Cliveden of the National Trust
1 Dec 2016
Cliveden of the National Trust is an eighteenth-century historic house and the site of the 1777 Battle of Germantown. Cliveden's site includes two historic properties on over five acres of green space in Philadelphia's Historic Germantown. A National Historic Landmark, Cliveden was the summer home of prominent Colonial attorney Benjamin Chew. Following the discovery of records describing the Chew family's slaveholding, Cliveden began a process of reinterpretation that considers the relationship between wealth, privilege, and slavery in early American culture.
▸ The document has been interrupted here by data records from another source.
Simulation summary

ZrSn2SiO8 [P3m1, trigonal]; r²SCAN; hole mass (harmonic mean over directions) 3.443 m_e
2H-tungsten(IV) selenide, uniaxially strained by -3.6% along [0001], zero transverse strain; MACE-MPA-0+D3(BJ) (machine-learned potential); energy relative to the unstrained cell 8.704 meV/atom; uniaxial stress, positive in tension -4.010 GPa
orthorhombic tridymite (SiO2) [C2221]; GGA-PBE; volume 15.8 Å³ per atom; vs lab value: volume 15.08 Å³/atom (diffraction)
octalithium plumbate (Li8PbO6) [R-3, rhombohedral], +4.5% shear, axes [1-100] and [0001]; GGA-PBEsol; electron effective mass 0.67 electron masses
Cd2SSe [P-4m2, tetragonal], +1% [100] uniaxial strain; PBEsol+D3; volume 26.1 Å³ per atom
W2MoReS8 [Pm, monoclinic]; DFT-LDA; volume 17.2 Å³ per atom
dirubidium telluride (Rb2Te) [Fm-3m, cubic], at the lattice parameters of Rb2Se; GGA-PBE; lowest optical phonon at the zone centre (negative if imaginary) 87.30 cm⁻¹
Hf2ZrNb2N5 [I4mm, tetragonal], (100) biaxial strain, ε = +0.8%; GGA-PBE (remark: doubtful); energy relative to the unstrained cell 2.335 meV/atom
magnesite (magnesium carbonate) [R-3c, rhombohedral]; GW (G₀W₀@PBE); calculated band gap 8.26 eV
Ag2CuAl [P4/mmm], at 8 GPa; GGA-PBE; density of states within about 0.2 eV of the Fermi level 0.278 states/eV per atom; mean Fermi velocity 11.10 10⁵ m/s
hexagonal La2O3 [P-3m1]; HSE; calculated smallest direct gap 5.415 eV; vs lab value: La2O3 (C-form, Ia-3): optical gap 5.6 eV (film, onset of strong absorption, UV absorption edge)
Li2BiAsF12 [P-1, triclinic], (001) biaxial strain, ε = -0.8%; GGA-PBE (remark: doubtful); electron effective mass 2.02 electron masses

Simulation summary

At the DFT-PBEsol level, WTiO<sub>4</sub> (100) (Imm2) (4.0 Å slab) shows a computed band gap of 0.41 eV.

According to DFT-PBEsol, MnNiAl<sub>2</sub> (110) (P4/mmm) (7.9 Å slab) has a density of states within about 0.2 eV of the Fermi level of 0.543 states/eV per atom, a spin polarisation near the Fermi level of -28.09 % and a largest spin moment on one atom of 2.995 μB.

According to DFT-PBE, NiCuAl (11-20) (P3m1) (5.3 Å slab) has a computed band gap of 0.00 eV.

According to HSEsol, Al<sub>2</sub>CS (11-20) (R3m) (3.4 Å slab) has an ionization energy of 5.34 eV.

At the DFT-PBE level, neutral antisite Ta on the Al sublattice (next to 8 Al, 3 Nb and 1 Ta) in ordered Ta<sub>0.5</sub>Nb<sub>0.5</sub>Al<sub>3</sub> (C2/m) (24 atoms per supercell) shows a density of states within about 0.4 eV of the Fermi level of 0.323 states/eV per atom.

At the DFT-PBE level, Cd<sub>3</sub>GeS<sub>4</sub> (R3m) shows a volume of 20.7 Å³/atom.

At the HSE06@PBE level, a free-standing 2D crystal of SiGe<sub>5</sub>P<sub>6</sub> (remark: doubtful: the result may have an error that comes from the set-up or the analysis) shows an electron affinity of 3.80 eV.

According to DFT-PBEsol, neutral antisite Ga on the Al sublattice in ordered Ga<sub>0.8</sub>Al<sub>0.2</sub>As (R3m) (40 atoms per supercell) has a computed widest gap near the Fermi level of 0.532 eV and a computed gap between filled and empty levels of 0.532 eV. Experimentally, Ga0.8Al0.2As (alloy, F-43m) has a band gap of 1.7 eV (film, host layers of quantum well solar cell).

According to PET-OMat-S (machine-learned potential), PdSe2 (Pa-3) has a volume of 20.6 Å³/atom. As measured, PdSe2 (Pbca) has a volume of 21.20 Å³/atom (diffraction).

At the DFT-r2SCAN level, Hg<sub>3</sub>STe<sub>2</sub> (P3m1) shows a computed band gap of 0.00 eV.

According to SevenNet-l3i5 (machine-learned potential), ordered Cs<sub>0.75</sub>K<sub>0.25</sub>Br (Im-3m) has a shear modulus (Hill average) of 6.33 GPa, a Young's modulus (Hill average) of 16.51 GPa, a highest zone-centre vibration of the computed cell of 77.27 cm⁻¹, a Poisson's ratio (Hill average) of 0.305, a longitudinal speed of sound in a polycrystal of 2.412 km/s and a transverse speed of sound in a polycrystal of 1.277 km/s.

At the HSE06+D3(BJ)-ATM level, HfPtS<sub>2</sub>Se<sub>2</sub> (110) (Imm2) (15.8 Å slab) shows an electron affinity of 5.26 eV.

Center support for Cliveden has included a 2009 Project grant for an adaptive reuse of Upsala, a historic home on the Cliveden site; a reinterpretation of the site based on extensive evidence of the Chew family's slaveholding; and a historical interpretation project to compare domestic life in two centuries through the exploration of the site's 1767 and 1959 kitchens. In 2019, Cliveden received a Discovery grant to explore community responses to its interpretation of Revolutionary-era history in the context of modern-day gun violence. In 2021, Cliveden received a collaborative Re:imagining Recovery grant, along with Stenton and Historic Germanton, to consider how an 18-member consortium of historic sites in Northwest Philadelphia can leverage shared resources to strengthen community relationships.